Research is a key criterion for rankings. This discourages institutional diversity. All institutions strive for research-intensive status irrespective of their context, capacity and resources. This has been the main stumbling block to creating the sort of differentiated system that’s needed to address South Africa’s knowledge and skills needs.

Differentiation would be based on a continuum of institutional types: some offering vocational and technical diplomas; others focused on undergraduate formative and professional degrees; and the research-intensive institutions focusing on postgraduate degrees and research.

But a differentiated system remains elusive.

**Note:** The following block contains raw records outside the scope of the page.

# Output of a DFT surrogate for real and hypothetical materials

compound	functional	result
P21/m TiS3(001) on Fd-3m Si(111), fit 3	ML-r²SCAN+rVV10 with HSE06 band edges	valence-band offset (TiS3 minus Si) 0.09 eV
BaAgSb (0001)/SrMoO4 (001)	ML-r²SCAN+rVV10 with HSE06 band edges	valence-band offset (BaAgSb minus SrMoO4) 5.12 eV
BeP2 (11-1)/orthorhombic CsPbBr3 (010)	ML-r²SCAN+rVV10 with HSE06 band edges	valence-band offset (BeP2 minus CsPbBr3) 0.17 eV
P-3m1 CaI2(0001) on Pnma GeSe(001)	ML-r²SCAN+rVV10 with HSE06 band edges	valence-band offset (CaI2 minus GeSe) -2.06 eV
P212121 BaGeO3(001) on Cmcm BaZnOS(110)	ML-r²SCAN+rVV10 with HSE06 band edges	valence-band offset (BaGeO3 minus BaZnOS) -2.55 eV
BaCu2O2 (001)/CaZnF4 (001)	ML-r²SCAN+rVV10 with HSE06 band edges	valence-band offset (BaCu2O2 minus CaZnF4) 4.87 eV
LaYO3 (100)/rhombohedral LaAlO3 (11-20)	ML-r²SCAN+rVV10 with HSE06 band edges	valence-band offset (LaYO3 minus LaAlO3) -0.10 eV
P63/mmc InGaO3(10-10) on Pm-3m BaSnO3(100), fit 3	ML-r²SCAN+rVV10 with HSE06 band edges	valence-band offset (InGaO3 minus BaSnO3) -0.06 eV
CaNb2O6 (010)/TiO2 (100) [P42/mnm]	ML-r²SCAN+rVV10 with HSE06 band edges	valence-band offset (CaNb2O6 minus TiO2) -0.95 eV
SrMg2N2 (0001)/HgCdTe2 (112) [zincblende (110)]	ML-r²SCAN+rVV10 with HSE06 band edges	valence-band offset (SrMg2N2 minus HgCdTe2) -0.09 eV
SrSe (100)/Ag2BaGeS4 (001)	ML-r²SCAN+rVV10 with HSE06 band edges	valence-band offset (SrSe minus Ag2BaGeS4) -0.21 eV
cubic ZrO2 (111)/SnTe (100)	ML-r²SCAN+rVV10 with HSE06 band edges	valence-band offset (ZrO2 minus SnTe) -4.04 eV
Fm-3m NaCl(100) on F-43m AlSb(110)	ML-r²SCAN+rVV10 with HSE06 band edges	valence-band offset (NaCl minus AlSb) -4.09 eV
HfSe2 (0001)/AgCl (100)	ML-r²SCAN+rVV10 with HSE06 band edges	valence-band offset (HfSe2 minus AgCl) -0.05 eV
CaS (100)/MgSe2 (100)	ML-r²SCAN+rVV10 with HSE06 band edges	valence-band offset (CaS minus MgSe2) -0.20 eV
Pnma MoO3(100) on I-4 Cu2ZnGeS4(001), fit 2	ML-r²SCAN+rVV10 with HSE06 band edges	valence-band offset (MoO3 minus Cu2ZnGeS4) -2.09 eV
BeS (110)/Au2O3 (110)	ML-r²SCAN+rVV10 with HSE06 band edges	valence-band offset (BeS minus Au2O3) -0.04 eV
LaCuOS (102)/CaMoO4 (101)	ML-r²SCAN+rVV10 with HSE06 band edges	valence-band offset (LaCuOS minus CaMoO4) 3.44 eV
P42/mnm ZnSb2O6(100) on Fd-3m Ge(100)	ML-r²SCAN+rVV10 with HSE06 band edges	valence-band offset (ZnSb2O6 minus Ge) -3.13 eV
In4Sn3O12 (001)/rhombohedral Ga2O3 (0001)	ML-r²SCAN+rVV10 with HSE06 band edges	valence-band offset (In4Sn3O12 minus Ga2O3) -0.24 eV
CdZnTe2 (001) [zincblende (100)]/Ca3WO6 (10-1)	ML-r²SCAN+rVV10 with HSE06 band edges	valence-band offset (CdZnTe2 minus Ca3WO6) 2.94 eV
P63mc InN(10-10) on Pbam Bi2Al4O9(010)	ML-r²SCAN+rVV10 with HSE06 band edges	valence-band offset (InN minus Bi2Al4O9) 1.27 eV
P-3m1 La2O2S(0001) on F-43m GaAs(110)	ML-r²SCAN+rVV10 with HSE06 band edges	valence-band offset (La2O2S minus GaAs) -2.06 eV
hexagonal GaN (11-20)/InP (100)	ML-r²SCAN+rVV10 with HSE06 band edges	valence-band offset (GaN minus InP) -0.89 eV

Meanwhile, teaching is undervalued. Meeting research output targets is the key performance indicator. This generates income and boosts rankings. Senior professors, who tend to be more research productive, are often absolved from undergraduate teaching to focus on research. This diminishes the students’ learning experience. They are not exposed to developments at the cutting-edge of their chosen field of study to excite their curiosity and interest.

Finally, the criteria used in all the ranking systems – research outputs and income, staff-student ratios, international staff and students, staff qualifications, Nobel laureates and so on – are biased in favour of institutions in the developed world. And while some developing countries such as China are making inroads into the top 100, this is due to sustained and high levels of economic growth. This has enabled large investments in higher education that’s beyond the reach of developing countries in general.

It’s time for South African universities to remove themselves from this game. But why are they playing in the first place?

Time to refocus

The standard institutional response is that the rankings matter to students, parents and employers. It matters because institutions make it matter. They highlight their rankings (and how they compare to other institutions) for competitive reasons, trying to attract the best and brightest.

But quite frankly for the country’s research-intensive universities, this competition is at the margins.

Rankings should not be South African universities’ raison d’etre. They should focus on building a quality higher education system that is responsive to the challenges that face South Africa in the 21st century.

This requires a diverse and differentiated higher education system based on institutional collaboration rather than the market-driven competition that results from participation in global rankings.

Professor Adam Habib, the vice-chancellor of the University of the Witwatersrand, has reportedly suggested that South African universities should withdraw from rankings. This is a step in the right direction. Are his colleagues ready to rise to the challenge?